Meg's presentation titled "Physical Modelling of Tailings Dam Breach: Exploring Overtopping following a Seepage Failure" will begin by highlighting the importance of the outflow hydrograph (the time rate of outflow during a breach event) as a boundary condition into many flood routing numerical models that inform inundation maps and emergency preparedness plans. Through her research, Meg has conducted several physical models within the large flume at Queen's University to quantify and compare breach outflow hydrographs following the loss of containment caused by a hydrotechnical failure (i.e. overtopping at a low point of the dam crest) to that experienced after geotechnical failure (i.e. seepage failure of the downstream slope caused by the closure of a toe drain). Preliminary outcomes suggest that, for the conditions tested, both mechanisms generated a similar value of peak outflow but had significantly different time to breach initiation.

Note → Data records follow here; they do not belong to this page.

Simulation summary

Calculations on the 99Ru Mössbauer spectrum of rhombohedral La6RuIrPt2 (R3) with r2SCAN meta-GGA yield a Ru Mössbauer isomer shift with respect to ruthenium metal of 0.29 mm/s, a ruthenium nuclear quadrupole coupling e²Qq of -0.09 mm/s, a Vzz at the Ru nucleus of -1.13 ×10²¹ V/m² and a (Vxx − Vyy)/Vzz at the Ru site of 0.00.
With r2SCAN meta-GGA, we obtain for Ag2Cr2SiS6 (C2/m) a Vzz at the Si nucleus of -1.05 ×10²¹ V/m² and a (Vxx − Vyy)/Vzz at the Si site of 0.19.
Calculations on orthorhombic Mn2Co3Zn (Cmmm) with r2SCAN meta-GGA yield a L* value of 75, a colour parameter a* of 0.00, a CIELAB yellow-blue coordinate b* of -5 and a CIELAB chroma of 5.
Calculations on monoclinic Cs3CeAc2Te6 (C2/m) with HSE06 hybrid DFT yield a computed bandgap energy of 2.4 eV.
With r2SCAN meta-GGA, we obtain for V5Ga2C3 (R-3m) a plasma energy ħω_p of 3.50 eV, a √⟨v_F²⟩ of 3.24 ×10⁵ m/s, a ρ·λ of 14.7 ×10⁻¹⁶ Ω m², an ωp,min of 1.40 eV, a Drude plasma energy (maximum over directions) of 4.17 eV and a resistivity–mean free path product along the best axis of 10.6 ×10⁻¹⁶ Ω m².
Calculations on orthorhombic SrMg2Ag3 (Cmcm) with r2SCAN meta-GGA yield a Sr 4d partial density of states at the Fermi level per eV per Sr atom of 0.70 and an Ag 4d partial density of states at the Fermi level per eV per Ag atom of 0.028.
With r²SCAN shifted to the HSE06 gap, we obtain for orthorhombic KP4N7 (Pnma) a refractive index at 589 nm for light polarized along a of 1.96, a refractive index along the b axis at 589 nm of 1.99 and an index of refraction along c at a wavelength of 589 nm of 1.95.
With r2SCAN meta-GGA, we obtain for monoclinic Mg2Cu2Al3 (C2/m) a stiffness coefficient c44 of 72.9 GPa, a stiffness coefficient c55 of 45.5 GPa, a stiffness coefficient c66 of 33.2 GPa, a stiffness coefficient c15 of 6.6 GPa, a stiffness coefficient c25 of -0.5 GPa and a stiffness coefficient c35 of 19.0 GPa.
With r²SCAN+rVV10, we obtain for monoclinic Na2SiSe4 (C2/m) a Vzz at the Si nucleus of -3.01 ×10²¹ V/m² and a (Vxx − Vyy)/Vzz at the Si site of 0.26.
Calculations on trigonal Pt2SbAs (P3m1) with r2SCAN meta-GGA yield a number of 5d electrons per platinum atom in filled states of 8.9, a DOS-weighted average of E − EF over occupied Pt 5d states of -3.49 eV, a number of 5s electrons per antimony atom in filled states of 1.7, a DOS-weighted average of E − EF over occupied Sb 5s states of -9.50 eV, a number of 5p electrons per antimony atom in filled states of 3.1 and a DOS-weighted average of E − EF over occupied Sb 5p states of -3.68 eV.
Calculations on trigonal NaCaMnBr6 (P312) with r²SCAN+U+rVV10 yield a cell volume per atom of 29 Å³/atom.
With r2SCAN meta-GGA, we obtain for rhombohedral Ag6UF12 (R-3) an E_f of -2.0 eV/atom.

Task: estimate the DFT (r2SCAN) result for Ba5Ga5Sb (P-6m2).
Answer: mean Bader charge (Ba) 1.10 e, mean Bader charge (Ga) -0.71 e and mean Bader charge (Sb) -1.94 e

Q: What does r²SCAN+rVV10 give for monoclinic RbY₅Se₈ (#12)?
A: The distance to the next valence band is 0.00 eV.

Task: estimate the DFT (r2SCAN) result for tetragonal KScS₄ (#125).
Answer: mean Bader charge (K) 0.82 e, mean Bader charge (Sc) 1.84 e and mean Bader charge (S) -0.67 e

Task: estimate the r²SCAN shifted to the HSE06 gap result for monoclinic Sr₃AtO₇ (#8).
Answer: theoretical onset above band gap 0.56 eV, onset of direct absorption at 10 per μm 3.23 eV, direct absorption at 589 nm 0.00 per μm and efficiency of an ideal solar cell 0.5 μm thick by direct absorption 7.8 %

Task: estimate the DFT (r2SCAN) result for monoclinic Cu₂HgSiTe₂S₂ (#5).
Answer: elastic constant (C11) 99.9 GPa, elastic constant (C12) 52.6 GPa, elastic constant (C13) 40.6 GPa, elastic constant (C22) 87.4 GPa, elastic constant (C23) 52.7 GPa and elastic constant (C33) 92.5 GPa

Q: What does hybrid DFT (HSE06) give for C15H15FN2OS (Cc)?
A: The theoretical band gap is 3.3 eV.

Q: What does DFT (r2SCAN) give for monoclinic Cs₂Pd(N₃)₄ (#14)?
A: The electron effective mass is 12.00 electron masses.

Task: estimate the DFT (r2SCAN) result for tetragonal MgTaPd₆ (#123).
Answer: nearest neighbours (Pd–Pd) 2.74 Å, nearest neighbours (Ta–Pd) 2.74 Å and nearest neighbours (Mg–Pd) 2.79 Å

Task: estimate the DFT (r2SCAN) result for trigonal Ba₃NpP₂N₆ (#164).
Answer: formation energy -1.1 eV per atom

Task: estimate the DFT (r2SCAN) result for rhombohedral Mg₃Rh₄Ga (#166).
Answer: bulk modulus 148 GPa

Task: estimate the DFT (r2SCAN) result for orthorhombic YZr₂Ga (#63).
Answer: formation energy -0.4 eV per atom

Task: estimate the DFT (r2SCAN) result for Zr2FeRh (P4/mmm).
Answer: permittivity at 633 nm (ε1) 0.81 and permittivity at 633 nm (ε2) 18

Q: What does r²SCAN+rVV10 give for triclinic C₁₁H₁₅N₅O₂ (#2)?
A: The electrons per atom (filled shells, C 2p) is 2.6, the band centre from the valence band top (filled shells, C 2p) is -5.40 eV, the electrons per atom (filled shells, H 1s) is 0.7, the band centre from the valence band top (filled shells, H 1s) is -5.75 eV, the electrons per atom (filled shells, O 2p) is 4.7 and the band centre from the valence band top (filled shells, O 2p) is -4.25 eV.

Task: estimate the r²SCAN+rVV10 result for monoclinic C₁₀H₂₁NO₃ (#4).
Answer: electrons per atom (filled shells, N 2p) 2.5 and band centre from the valence band top (filled shells, N 2p) -6.29 eV

Task: estimate the DFT (r2SCAN) result for orthorhombic Ba₅Sr (#65).
Answer: electrons per atom (filled shells, Ba 5p) 6.0 and band centre from the Fermi level (filled shells, Ba 5p) -14.70 eV

Q: What does DFT (r2SCAN) give for hexagonal GdAgGe (#189)?
A: The mean Bader charge (Gd) is 1.54 e, the mean Bader charge (Ag) is -0.42 e and the mean Bader charge (Ge) is -1.11 e.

Task: estimate the PBEsol+DMFT result for LaMnSbO$_6$ (P312, trigonal).
Answer: largest lasting moment of a d shell in the paramagnet 2.970 μB and largest instantaneous moment of a d shell 3.168 μB

Task: estimate the PBEsol+DMFT result for the (10-10) surface of Fe5Sn (P-3m1) (10.6 Å film).
Answer: largest lasting moment of a d shell in the paramagnet 2.529 μB and largest instantaneous moment of a d shell 2.743 μB

Q: What does PBEsol+DMFT give for the Fe-Cu-Al-In compound FeCu$_2$Al$_2$In$_2$ (F222, orthorhombic)?
A: The largest lasting moment of a d shell in the paramagnet is 1.267 μB, the largest instantaneous moment of a d shell is 1.966 μB and the mass enhancement of the quasiparticles is 2.629.

Task: estimate the PBEsol+DMFT result for MoGeSi (P4/nmm, tetragonal).
Answer: largest lasting moment of a d shell in the paramagnet 0.052 μB, largest instantaneous moment of a d shell 1.700 μB and mass enhancement of the quasiparticles 1.075

Q: What does PBEsol+DMFT give for a tungsten dopant on a platinum site in L10 NiPt (site fraction 1/16)?
A: The largest lasting moment of a d shell in the paramagnet is 0.300 μB and the largest instantaneous moment of a d shell is 1.064 μB.

Task: estimate the PBEsol+DMFT result for a neutral iron-site vacancy in Sr$_3$FeN$_3$ (strontium iron nitride) (P6$_3$/m, hexagonal) (supercell size: 28 atoms).
Answer: largest lasting moment of a d shell in the paramagnet 1.995 μB and largest instantaneous moment of a d shell 2.419 μB

Q: What does PBEsol+DMFT give for the (100) surface of CoMnS3 (P21/m) (11.3 Å film)?
A: The largest lasting moment of a d shell in the paramagnet is 3.007 μB and the largest instantaneous moment of a d shell is 3.290 μB.

Q: What does PBEsol+DMFT give for Ni$_4$ZnO$_5$ (nickel zinc oxide) (C2/m, monoclinic) (remark: not the ground state)?
A: The largest lasting moment of a d shell in the paramagnet is 1.882 μB and the largest instantaneous moment of a d shell is 1.911 μB.

Q: What does PBEsol+DMFT give for the Ta-Rh compound Ta$_8$Rh (I4/mmm, tetragonal)?
A: The largest lasting moment of a d shell in the paramagnet is 0.000 μB, the largest instantaneous moment of a d shell is 1.264 μB and the mass enhancement of the quasiparticles is 1.006.

Task: estimate the PBEsol+DMFT result for a (100)-oriented surface of Ta-Ir-Ni-Zn compound TaIrNiZn (I$\bar{4}$m2, tetragonal) (3.9 Å thin film).
Answer: largest lasting moment of a d shell in the paramagnet 0.085 μB, largest instantaneous moment of a d shell 0.991 μB and mass enhancement of the quasiparticles 1.203

Q: What does PBEsol+DMFT give for a fluorine dopant on an oxygen site (site 1 of 4) in MgHfTi$_2$O$_7$ (magnesium hafnium titanium oxide) (C2, monoclinic) (site fraction 1/21)?
A: The largest lasting moment of a d shell in the paramagnet is 0.902 μB and the largest instantaneous moment of a d shell is 1.355 μB.

Q: What does PBEsol+DMFT give for a (100)-oriented surface of Zr-Ru compound Zr$_5$Ru (C2/m, monoclinic) (5.1 Å thin film)?
A: The largest lasting moment of a d shell in the paramagnet is 0.094 μB, the largest instantaneous moment of a d shell is 1.508 μB and the mass enhancement of the quasiparticles is 1.013.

PBEsol predicts that Cl1 Mo1 O5 P1 Rb1 [P4/nmm] has a V/N of 17.4 A^3/atom. MACE-MPA-0 (machine-learned potential) predicts that the Cr_Co defect in Heusler MnCo2Ge (1 out of 16) has a ΔE_sub of 0.39 eV. PBEsol gives the Mo_Ta defect in Mg1 Pd9 Ta2 [P4/mmm] (1 out of 8) a DOS within ~0.4 eV of EF of 0.358 states/eV per atom, a spin polarization P close to the Fermi level of 18.07 % and a maximum site-projected spin moment of 1.149 μB. HSE06 predicts that the (11-20) surface of BaPdInGa [R3m] (6.7 Å film) (remark: doubtful) has a DOS within ~0.2 eV of EF of 0.498 states/eV per atom.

Meg will also share some outcomes in matching her physical models of seepage failure to seepage analyses performed in finite element software. Using the pore pressure data and measured geometry of the dam from her physical models, Meg was able to closely replicate her results in GeoStudio to generate an understanding of the stability of the dam as failure progressed. Continued evolution of this work will occur over the next two years as she aims to increase her working database for its continued use in calibrating and validating numerical models built for the case of tailings. Meg will also introduce her next phase of research, where the newly implemented instantaneous release gate within the large flume at Queen's University will aid in the study of liquefaction to generate an understanding of the mobilized volume of material. Her presentation offers an excellent example of how a multi-institutional collaboration is necessary to tackle complex problems by bringing together a team of researchers conducting physical and numerical modelling, with lessons learned from field-case studies of tailings failure, to improve upon current practice in tailings breach and runout analyses.
BIO:
Megan McKellar (Meg) is a Ph.D. candidate in the Department of Civil Engineering at Queen's University working to further understand the initiation, breach, and runout processes of tailings storage facilities through large-scale physical models of tailings dam geometries. This work, supervised by Dr. Andy Take, is part of the wider industry sponsored CanBreach research project in collaboration with the University of British Columbia (Dr. Scott McDougall), the University of Waterloo (Dr. Steven Evans), and five industry partners: Imperial Oil Resources Ltd., Suncor Energy Inc., BGC Engineering Inc., Klohn Crippen Berger, and Golder Associates Ltd. The group of academics and industry partners at CanBreach have a focused purpose to equip engineers and dam practitioners with tools, like numerical simulations, to help manage the risk associated with tailings storage facilities. Through an integrated approach to research, the CanBreach team combines physical and numerical modelling with field and remote observations to provide a detailed exploration of the hydrological and geotechnical issues surrounding tailings dam breach and runout.